Opposite Sides of the Fence
How many times have you visited a web site and found the text to be long winded? There is a fine line between long winded copy and compelling copy. This subject area is one place where direct marketing principals and usability somewhat conflict with one another. Each discipline has its advantages and you can use both to your advantage.
The Web Usability Argument
From a usability standpoint you should try to keep your copy as short and concise as possible. Make sure that the copy is easy to get through for the user. Use bullet points and short simple sentences. That’s always been good standards from the web usability world. Years ago, when I first came across some of the long copy web sites it was easy to point out all the usability issues. A few years later I’m left questioning some of my own standards.
The Direct Marketing Argument
As a result of first hand experience, I've seen the virtues of long copy.
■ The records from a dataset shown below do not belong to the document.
| formula | method | remark | self-interstitial formation energy E$_{f}$^SIA of Ti [eV] |
|---|---|---|---|
| self-diffusion along the symmetric tilt grain boundary of hcp Ti (boundary plane (11$\bar{2}$1), tilt axis [1$\bar{1}$00]) | RPBE | the same calculation in r2SCAN missed its lab check; not relaxed in its magnetic state | 1.91 |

TiNbN2 in P4/mmm, +0.5% uniaxial strain along [001]
functional: r²SCAN
density of states N(E) averaged over approximately EF ± 0.2 eV: 0.424 states/eV per atom
mean Fermi speed: 8.516 10⁵ m/s

Mn6TeSe5 in R32
functional: GGA-PBE
total magnetic moment per atom: 0.00 Bohr magnetons per atom

ordered Hf0.25Ti0.75O2 in Pm, -1% biaxial strain in the (001) plane
functional: PET-OMAD-S (machine-learned potential)
average volume per atom: 17.2 A^3/atom

L12 Ni3Pd in Pm-3m, no spin
functional: GGA-PBE
average volume per atom: 12.0 A^3/atom

AuCu9Ga2 in P3m1, +0.8% biaxial strain in the (0001) plane
functional: GGA-PBE
average volume per atom: 13.6 A^3/atom

BiSb in R3m
functional: LDA
remark: without LO-TO splitting
highest optical phonon frequency at Γ: 122 cm⁻¹

ordered Ta0.25Nb0.75P in C2, +1.5% biaxial strain in the (001) plane
functional: PW91
computed band gap: 0.00 eV

CoCuAl in F-43m
functional: GGA-PBEsol
total magnetic moment per atom: 0.00 Bohr magnetons per atom

Ti5Nb in Pmmm, -1.2% biaxial strain in the (010) plane
functional: LDA (VWN)
density of states N(E) averaged over approximately EF ± 0.2 eV: 1.711 states/eV per atom

hexagonal WN in P-6m2
functional: PET-OMAD-S (machine-learned potential)
average volume per atom: 10.1 A^3/atom
experimental value: volume = 10.23 Å³/atom (diffraction)

Ni2Cu3Al in Pm, +1.2% biaxial strain in the (001) plane
functional: GGA-PBE
total magnetic moment per atom: 0.09 Bohr magnetons per atom

MnFe2 in C2/m, -1.6% biaxial strain in the (010) plane
functional: MACE-MPA-0 (machine-learned potential)
strain energy: 4.974 meV atom⁻¹
average in-plane normal stress (+ tensile, − compressive): -5.130 GPa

Computed values

β-Si3N4(0001) with 6.0 F and 6.0 NH per nm², band of the N-H stretch of NH bonded to two Si (9 modes per cell), cell covering 1.5 square nanometres by r2SCAN+rVV10 → average length of the bonds undergoing the stretching vibration 1.014 Å, longitudinal Cartesian force constant between the bonded atoms 41.4 eV/Å²
clean Si(111)-2×2 with adatoms, band of the antisymmetric Si-H stretch of SiH2 bonded to two Si (one mode per cell) at the reacting site after the step Si2H6(g) → Si2H5* + H* (at an adatom and the nearest rest atom (bare Si and bare Si)), cell covering 1.5 square nanometres by r2SCAN+rVV10 (remark: the product may have lower forms) → average length of the bonds undergoing the stretching vibration 1.491 Å, longitudinal Cartesian force constant between the bonded atoms 16.1 eV/Å²
OH-terminated α-cristobalite SiO₂(101) with 4.9 single Si-OH groups per nm², band of the O-H stretch of hydrogen-bonded OH bonded to Si (2 modes per cell) at the reacting site before the step Hf-O-H* + SiCl4 → Hf-O-SiCl3* + HCl (earlier: HfCl4 binds at O-H and loses Cl as HCl, then H2O replaces the grafted group's Cl with OH, releasing HCl (three times)), cell covering 1.6 square nanometres by DFT (PBEsol) → average length of the bonds undergoing the stretching vibration 1.004 Å
hydroxylated m-HfO₂(1̄11) surface (OH coverage: 2.3 nm⁻² terminal, 2.3 nm⁻² bridging), band of the O-H stretch of hydrogen-bonded OH bonded to two Hf and Mo (one mode per cell) at the reacting site after the step Mo(CO)6 → Mo(CO)5* + CO, cell covering 1.3 square nanometres by rev-vdW-DF2 (remark: the product may have lower forms) → average length of the bonds undergoing the stretching vibration 1.036 Å
Ge(100)-(2×1) with the dangling bond of each dimer atom saturated by H, band of the antisymmetric N-C stretch of CH3 bonded to N (mixed with the skeletal bend at Hf bonded to Ge and three N; rock of CH3 bonded to N; 3 modes per cell) at the reacting site after the step Ge-H* + Hf(NMe2)4 → Ge-Hf(NMe2)3* + HNMe2, cell covering 1.3 square nanometres by rev-vdW-DF2 (remark: the product may have lower forms) → average length of the bonds undergoing the stretching vibration 1.453 Å
AlN(10-10), with one NH2 on each top Al and one H on each top N, band of the Al-N stretch of NH2 bonded to Al and Mo (mixed with the rock of NH2 bonded to Al and Mo; wag of NH2 bonded to Al; one mode per cell) at the reacting site after the step N-H* + MoO2Cl2 → N-MoO2Cl* + HCl, 0.9 nm² cell by DFT (PBEsol) (remark: the product may have lower forms) → average length of the bonds undergoing the stretching vibration 1.911 Å
Si0.5Ge0.5(100), with OH on each dimer's Si and H on its Ge, on alternate sides of the row, band of the Si-O stretch of OH bonded to Si (mixed with the bend of OH bonded to Si; motion of the slab's own bonds; the lower in wavenumber of 2 such; 4 modes per cell), cell covering 1.2 square nanometres by rev-vdW-DF2 (remark: one random arrangement of the alloy) → average length of the bonds undergoing the stretching vibration 1.678 Å
α-Al₂O₃(0001) (hydroxylated, bridging OH: 15.3 nm⁻²), band of the Al-O stretch of OH bonded to two Al (the lower in wavenumber of 2 such; 2 modes per cell) at the reacting site after the step O-H* + MoOCl4 → O-MoOCl3* + HCl, cell covering 1.4 square nanometres by r2SCAN+rVV10 (remark: the product may have lower forms) → average length of the bonds undergoing the stretching vibration 1.803 Å, longitudinal Cartesian force constant between the bonded atoms 11.6 eV/Å²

DFT results

Crystal; System; Method; Remark; Result
NH2* → NH* + H* on Ir(111) at a NH precoverage of 5.8 nm⁻²; 1.03 nm² cell; rev-vdW-DF2; -; "N-H bond length in the transition state (breaking bond) 1.53 Å; abs(ν_imag) at the TS, rigid slab 1192 cm-1; q_ads(TS), net Bader charge -0.42 e; zero-point energy correction to the forward activation energy -0.22 eV"
N2H4* → NH2NH* + H* on Rh(111) already carrying 4.0 × 10¹⁴ Cl adatoms/cm²; 1.01 nm² cell; rev-vdW-DF2; -; "N-H bond length in the transition state (breaking bond) 1.54 Å; abs(ν_imag) at the TS, rigid slab 955 cm-1; q_ads(TS), net Bader charge 0.05 e; zero-point energy correction to the forward activation energy -0.25 eV"
dissociation of adsorbed CHNH into adsorbed HCN and an adsorbed H atom on Si-terminated MnP-type RhSi(011) (axes b < a < c); -; rev-vdW-DF2; -; "N-H bond length in the transition state (breaking bond) 1.48 Å; abs(ν_imag) at the TS, rigid slab 1226 cm-1; q_ads(TS), net Bader charge -1.27 e; zero-point energy correction to the forward activation energy -0.20 eV"
Ta(NH2)F*-to-Ta(HF)(NH)* step on an ε-TaN(10-11) slab terminated by N atoms; -; rev-vdW-DF2; -; "N-H bond length in the transition state (breaking bond) 2.64 Å; length of the forming F-H bond in the transition state 0.96 Å; abs(ν_imag) at the TS, rigid slab 228 cm-1; q_ads(TS), net Bader charge 0.46 e; zero-point energy correction to the forward activation energy -0.12 eV"
the reaction CHNH2* → CHNH* + H* on Co/Si-terminated CoSi(100); -; rev-vdW-DF2; -; "N-H bond length in the transition state (breaking bond) 1.55 Å; abs(ν_imag) at the TS, rigid slab 1042 cm-1; q_ads(TS), net Bader charge -0.83 e; zero-point energy correction to the forward activation energy -0.23 eV"
the reaction NH3* + Cl* → NH2* + HCl* on Mo(110) precovered with 8.9 Cl per nm²; 1.12 nm² cell; rev-vdW-DF2; "the barrier may be too high, as the path starts above the reactants' lowest state; the layer rearranges into a higher form than its reference, and a lower one may exist"; "N-H bond length in the transition state (breaking bond) 1.38 Å; length of the forming H-Cl bond in the transition state 1.51 Å; abs(ν_imag) at the TS, rigid slab 678 cm-1; q_ads(TS), net Bader charge -0.57 e; zero-point energy correction to the forward activation energy -0.19 eV"
reaction NH3* + Cl* → NH2* + HCl* on Ni/Si-terminated NiSi(010) (axes b < a < c); -; rev-vdW-DF2; -; "N-H bond length in the transition state (breaking bond) 2.65 Å; length of the forming H-Cl bond in the transition state 1.31 Å; abs(ν_imag) at the TS, rigid slab 278 cm-1; q_ads(TS), net Bader charge -0.80 e; zero-point energy correction to the forward activation energy -0.19 eV"
the reaction Ti(N(CH3)2)2(NH3)Cl* → Ti(N(CH3)2)2(NH2)Cl* + H* on N/Ti-terminated TiN(100); -; rev-vdW-DF2; -; "N-H bond length in the transition state (breaking bond) 1.35 Å; abs(ν_imag) at the TS, rigid slab 1408 cm-1; q_ads(TS), net Bader charge -0.38 e; zero-point energy correction to the forward activation energy -0.10 eV"
the reaction NH* → H* + N* on Co/Si-terminated CoSi2(110); -; rev-vdW-DF2; -; "N-H bond length in the transition state (breaking bond) 1.49 Å; abs(ν_imag) at the TS, rigid slab 1351 cm-1; q_ads(TS), net Bader charge -1.73 e; zero-point energy correction to the forward activation energy -0.17 eV"
Hf(NH2)(HI)I2* formation from Hf(NH3)I3* on Hf/N-terminated HfN(100); -; rev-vdW-DF2; -; "N-H bond length in the transition state (breaking bond) 2.13 Å; length of the forming I-H bond in the transition state 1.65 Å; abs(ν_imag) at the TS, rigid slab 349 cm-1; q_ads(TS), net Bader charge -0.52 e; zero-point energy correction to the forward activation energy -0.19 eV"
Mo(NH)Br2* decomposition to MoNBr2* + H* over Mo/N-terminated β-Mo2N(001); -; rev-vdW-DF2; a lower path, on which other bonds change too, may exist; "N-H bond length in the transition state (breaking bond) 1.47 Å; abs(ν_imag) at the TS, rigid slab 1204 cm-1; q_ads(TS), net Bader charge -1.25 e; zero-point energy correction to the forward activation energy -0.18 eV"
the reaction NH3* + O* → NH2* + OH* on Al-terminated γ-TiAl(110); -; rev-vdW-DF2; the surface itself rearranges; "N-H bond length in the transition state (breaking bond) 2.20 Å; length of the forming H-O bond in the transition state 0.98 Å; abs(ν_imag) at the TS, rigid slab 211 cm-1; q_ads(TS), net Bader charge -1.70 e; zero-point energy correction to the forward activation energy -0.06 eV"
CNH2* → CNH* + H* on the Al-terminated Al3Ti(110) surface; -; rev-vdW-DF2; -; "N-H bond length in the transition state (breaking bond) 1.44 Å; abs(ν_imag) at the TS, rigid slab 1443 cm-1; q_ads(TS), net Bader charge -2.29 e; zero-point energy correction to the forward activation energy -0.23 eV"
CNH2* dissociation to CNH* + H* at the (10-11) surface of ruthenium; -; rev-vdW-DF2; -; "N-H bond length in the transition state (breaking bond) 1.46 Å; abs(ν_imag) at the TS, rigid slab 1322 cm-1; q_ads(TS), net Bader charge -0.60 e; zero-point energy correction to the forward activation energy -0.26 eV"
*CHNH2 → *CHNH + *H on t-MoSi2(112) (tetragonal phase, Si-terminated); -; rev-vdW-DF2; -; "N-H bond length in the transition state (breaking bond) 1.50 Å; abs(ν_imag) at the TS, rigid slab 1166 cm-1; q_ads(TS), net Bader charge -1.54 e; zero-point energy correction to the forward activation energy -0.18 eV"
CHCHNH2* → CHCHNH* + H* on the Si-terminated NiSi2(111) surface; -; rev-vdW-DF2; -; "N-H bond length in the transition state (breaking bond) 1.46 Å; abs(ν_imag) at the TS, rigid slab 1301 cm-1; q_ads(TS), net Bader charge -1.17 e; zero-point energy correction to the forward activation energy -0.16 eV"
(CH3)3CNH* → (CH3)3CN* + H* on the Al-terminated Al3Ta(110) surface; -; rev-vdW-DF2; -; "N-H bond length in the transition state (breaking bond) 1.50 Å; abs(ν_imag) at the TS, rigid slab 1305 cm-1; q_ads(TS), net Bader charge -1.47 e; zero-point energy correction to the forward activation energy -0.23 eV"
NH3(a) + Cl(a) → NH2(a) + HCl(a) step on the Si termination of HfSi(210) (axis lengths b < c < a); -; rev-vdW-DF2; "freeing the products takes more than this barrier; a reactant or product has no intact minimum"; "N-H bond length in the transition state (breaking bond) 2.87 Å; length of the forming H-Cl bond in the transition state 1.33 Å; abs(ν_imag) at the TS, rigid slab 186 cm-1; q_ads(TS), net Bader charge -0.63 e; zero-point energy correction to the forward activation energy -0.21 eV"
NH3* dissociation to NH2* + H* at the (110) surface of tungsten; -; rev-vdW-DF2; -; "N-H bond length in the transition state (breaking bond) 1.33 Å; abs(ν_imag) at the TS, rigid slab 1282 cm-1; q_ads(TS), net Bader charge -0.28 e; zero-point energy correction to the forward activation energy -0.18 eV"
surface dissociation step NH2* + * → NH* + H* on Al/Ni-terminated NiAl(110); -; rev-vdW-DF2; -; "N-H bond length in the transition state (breaking bond) 1.41 Å; abs(ν_imag) at the TS, rigid slab 1155 cm-1; q_ads(TS), net Bader charge -1.14 e; zero-point energy correction to the forward activation energy -0.21 eV"
surface dissociation step CNH2* + * → CNH* + H* on Al/Ir-terminated IrAl(110); -; rev-vdW-DF2; -; "N-H bond length in the transition state (breaking bond) 1.23 Å; abs(ν_imag) at the TS, rigid slab 947 cm-1; q_ads(TS), net Bader charge -0.16 e; zero-point energy correction to the forward activation energy -0.19 eV"
the reaction NH* → H* + N* on Al/Rh-terminated RhAl(110); -; rev-vdW-DF2; -; "N-H bond length in the transition state (breaking bond) 1.63 Å; abs(ν_imag) at the TS, rigid slab 1042 cm-1; q_ads(TS), net Bader charge -1.52 e; zero-point energy correction to the forward activation energy -0.16 eV"
the reaction NH3* + I* → NH2* + HI* on Al/Co-terminated CoAl(110); -; rev-vdW-DF2; -; "N-H bond length in the transition state (breaking bond) 1.86 Å; length of the forming H-I bond in the transition state 1.73 Å; abs(ν_imag) at the TS, rigid slab 207 cm-1; q_ads(TS), net Bader charge -0.57 e; zero-point energy correction to the forward activation energy -0.19 eV"
the reaction CH3NH* → CH3N* + H* on Si-terminated Mo5Si3(110); -; rev-vdW-DF2; -; "N-H bond length in the transition state (breaking bond) 1.41 Å; abs(ν_imag) at the TS, rigid slab 1169 cm-1; q_ads(TS), net Bader charge -1.01 e; zero-point energy correction to the forward activation energy -0.18 eV"
CNH2* dissociation to CNH* + H* at the (0001) surface of cobalt; -; rev-vdW-DF2; -; "N-H bond length in the transition state (breaking bond) 1.46 Å; abs(ν_imag) at the TS, rigid slab 1309 cm-1; q_ads(TS), net Bader charge -0.53 e; zero-point energy correction to the forward activation energy -0.18 eV"
NH3* + Cl* → NH2* + HCl* step on the (111) surface of Cu; -; rev-vdW-DF2; -; "N-H bond length in the transition state (breaking bond) 2.57 Å; length of the forming H-Cl bond in the transition state 1.31 Å; abs(ν_imag) at the TS, rigid slab 108 cm-1; q_ads(TS), net Bader charge -0.46 e; zero-point energy correction to the forward activation energy -0.16 eV"
reaction CHNH2* → CHNH* + H* on Si-terminated ZrSi2(021) (axes c < a < b); -; rev-vdW-DF2; -; "N-H bond length in the transition state (breaking bond) 1.49 Å; abs(ν_imag) at the TS, rigid slab 1292 cm-1; q_ads(TS), net Bader charge -1.20 e; zero-point energy correction to the forward activation energy -0.21 eV"
surface reaction CH3NH(a) → CH3N(a) + H(a) on the Si termination of TiSi(210) (unit cell axes b < c < a); -; rev-vdW-DF2; -; "N-H bond length in the transition state (breaking bond) 1.40 Å; abs(ν_imag) at the TS, rigid slab 1252 cm-1; q_ads(TS), net Bader charge -1.19 e; zero-point energy correction to the forward activation energy -0.18 eV"
the reaction CHNH* → HCN* + H* on Si/Ti-terminated C54-TiSi2(131) (axes a < b < c); -; rev-vdW-DF2; -; "N-H bond length in the transition state (breaking bond) 1.47 Å; abs(ν_imag) at the TS, rigid slab 1235 cm-1; q_ads(TS), net Bader charge -1.88 e; zero-point energy correction to the forward activation energy -0.19 eV"
CHNH2* dissociation to CHNH* + H* over the Ru/Si-terminated CsCl-type RuSi(110) slab; -; rev-vdW-DF2; -; "N-H bond length in the transition state (breaking bond) 1.70 Å; abs(ν_imag) at the TS, rigid slab 518 cm-1; q_ads(TS), net Bader charge -0.22 e; zero-point energy correction to the forward activation energy -0.25 eV"
the reaction NH2N* → NHN* + H* on Ni(111); -; rev-vdW-DF2; -; "N-H bond length in the transition state (breaking bond) 1.43 Å; abs(ν_imag) at the TS, rigid slab 1317 cm-1; q_ads(TS), net Bader charge -0.57 e; zero-point energy correction to the forward activation energy -0.20 eV"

It goes against some usability standards, specifically those that call upon web site owners to keep their copy short and to the point.
It’s difficult to argue against results. One person I know has a long copy web site and he’s doing tremendously well. He is one of many whom I’ve studied. How can you argue against long copy if helps you build an email database of over 40,000 opt-in email addresses and over a hundred thousand dollars in revenue in a few short years?
Another fun Dan Kennedy example to drive home the point …
”I was once having lunch with a client of mine and with a guy who was trying to sell my client on joining a new advertising co-op. The co-op guy spent ten minutes criticizing my client’s current ad, telling him it was too cluttered, had too much copy, and so on. When he finally shut up, my client innocently responded: Well, maybe you’re right. It only pulls an eight-times return on investment.”